N2Cube enables priority-based DPU task scheduling using the API dpuSetTaskPriority()
, which can specify a DPU task's
priority to a dedicated value at runtime. The priority ranges from 0 (the highest
priority) to 15 (the lowest priority). If not specified, the priority of DPU Task is 15
by default. This brings flexibility to meet the diverse requirements under various edge
scenarios. You can specify different priorities over the models running simultaneously
so that they are scheduled to DPU cores in a different order when they are all in the
ready state. When affinity is specified, the N2Cube priority-based scheduling also
adheres to DPU cores affinity.
DNNDK samples pose detection demonstrates the feature of DPU priority scheduling. Within
this sample, there are two models used: the SSD model for person detection and the pose
detection model for body key points detection. The SSD model is compiled into the DPU
kernel ssd_person
. The pose detection model is compiled into two DPU
kernels pose_0 and pose_2. Therefore, each input image needs to walk through these three
DPU kernels in the order of ssd_person
, pose_0
and
pose_2
. During a multi-threading situation, several input images
may overlap each other among these three kernels simultaneously. To reach better
latency, DPU tasks for ssd_person
, pose_0
, and
pose_2
are assigned the priorities 3, 2, and 1 individually so that
the DPU task for the latter DPU kernel gets scheduled with a higher priority when they
are ready to run.

What you need to do
List every DPU kernel named in the passage on DPU task priority, along with the priority its DPU task is assigned.

Data extract
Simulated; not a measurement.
{"formula": "GeVF5", "space_group": "C2/c", "property": "magnetic ground state among collinear orders", "method": {"name": "r²SCAN+U (U = 1 eV on V)", "program": "dft", "known_error": "On oxides and halides with a U in our tests, it told rightly whether a magnet has a net moment or is an antiferromagnet in 158 of 184, missed measured ordered moments by 0.3 μB on average, and gave an order to 10 of 11 that really have none. Its competing phases and elements may have used one too. Put on one zero, their energies agreed within 0.13 meV per atom in nine of ten, but about one magnetic run in fifty ended in another state."}, "notes": ["The moments are spins alone, and a site's is that within a sphere whose radius is about 0.4 of its atom's shortest bond.", "In our tests on five chlorides and bromides, the gap in r²SCAN with a U was up to 1.5 eV too narrow. We have tested no fluoride, whose gap may be several eV too narrow."], "caution": "Some of these results are doubtful; see the notes after them.", "values": {"magnetic_order": "ferromagnetic", "kind_of_order_is_decided_in_this_method": false, "net_moment_μB_per_formula_unit": 2.0, "magnetisation_T": 0.24, "site_moments_μB": {"V": 1.52}, "list_of_orders": [{"order": "parallel spins", "energy_meV_per_magnetic_atom": 0}, {"order": "spins opposed in none of the V–V pairs at 3.68 Å, half at 5.29 Å and half at 5.81 Å", "energy_meV_per_magnetic_atom": 0.3}, {"order": "spins opposed in none of the V–V pairs at 3.68 Å, all at 5.29 Å and all at 5.81 Å", "energy_meV_per_magnetic_atom": 0.4}, {"order": "spins opposed in half of the V–V pairs at 3.68 Å, none at 5.29 Å and half at 5.81 Å", "energy_meV_per_magnetic_atom": 3.6}, {"order": "spins opposed in all of the V–V pairs at 3.68 Å, half at 5.29 Å and half at 5.81 Å", "energy_meV_per_magnetic_atom": 6.8}]}, "structure": {"cell": {"a": 7.805, "b": 7.132, "c": 7.359, "beta": 105.58}, "sites": [["Ge", "4e", 0, 0.4525, 0.25], ["V", "4a", 0, 0, 0], ["F", "4e", 0, 0.9135, 0.25], ["F", "8f", 0.0716, 0.2586, 0.1087], ["F", "8f", 0.2417, 0.0687, 0.5486]], "relaxed_in": "r²SCAN+U (U = 1 eV on V)", "starting_structure": "a calculated one from the Alexandria database"}, "ground_state": {"method": "r²SCAN+U", "program": "dft", "energy_above_hull_meV_per_atom": 35}, "notes_on_the_results": {"notes": ["By their coarse meshes of k-points, the list's energies can be several meV off.", "The magnetic order is undecided, since the lowest states are too close to rank with confidence. One of them has opposed spins and no net moment, and the values are for another. The pairs that F bridges at over 140° are V–F–V at 3.68 Å (143°).", "This is the lowest state found from 17 collinear starts. The list's distances and energies, per V, are from rougher runs with fewer k-points, on the structure relaxed from parallel spins. With the full k-points, and relaxed only where that promised a gain, the best other state lies 0.3 meV per V higher. The gap depends on the order: in r²SCAN+U and on the same k-points, another state, with opposed spins and no net moment, has a gap that is 0.10 eV wider. The list leaves out further states, from +3.6 up.", "The electrons with a U may settle in several states, and this is the lowest that a search found in this cell."]}}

Expected output
ssd_person: 3
pose_0: 2
pose_2: 1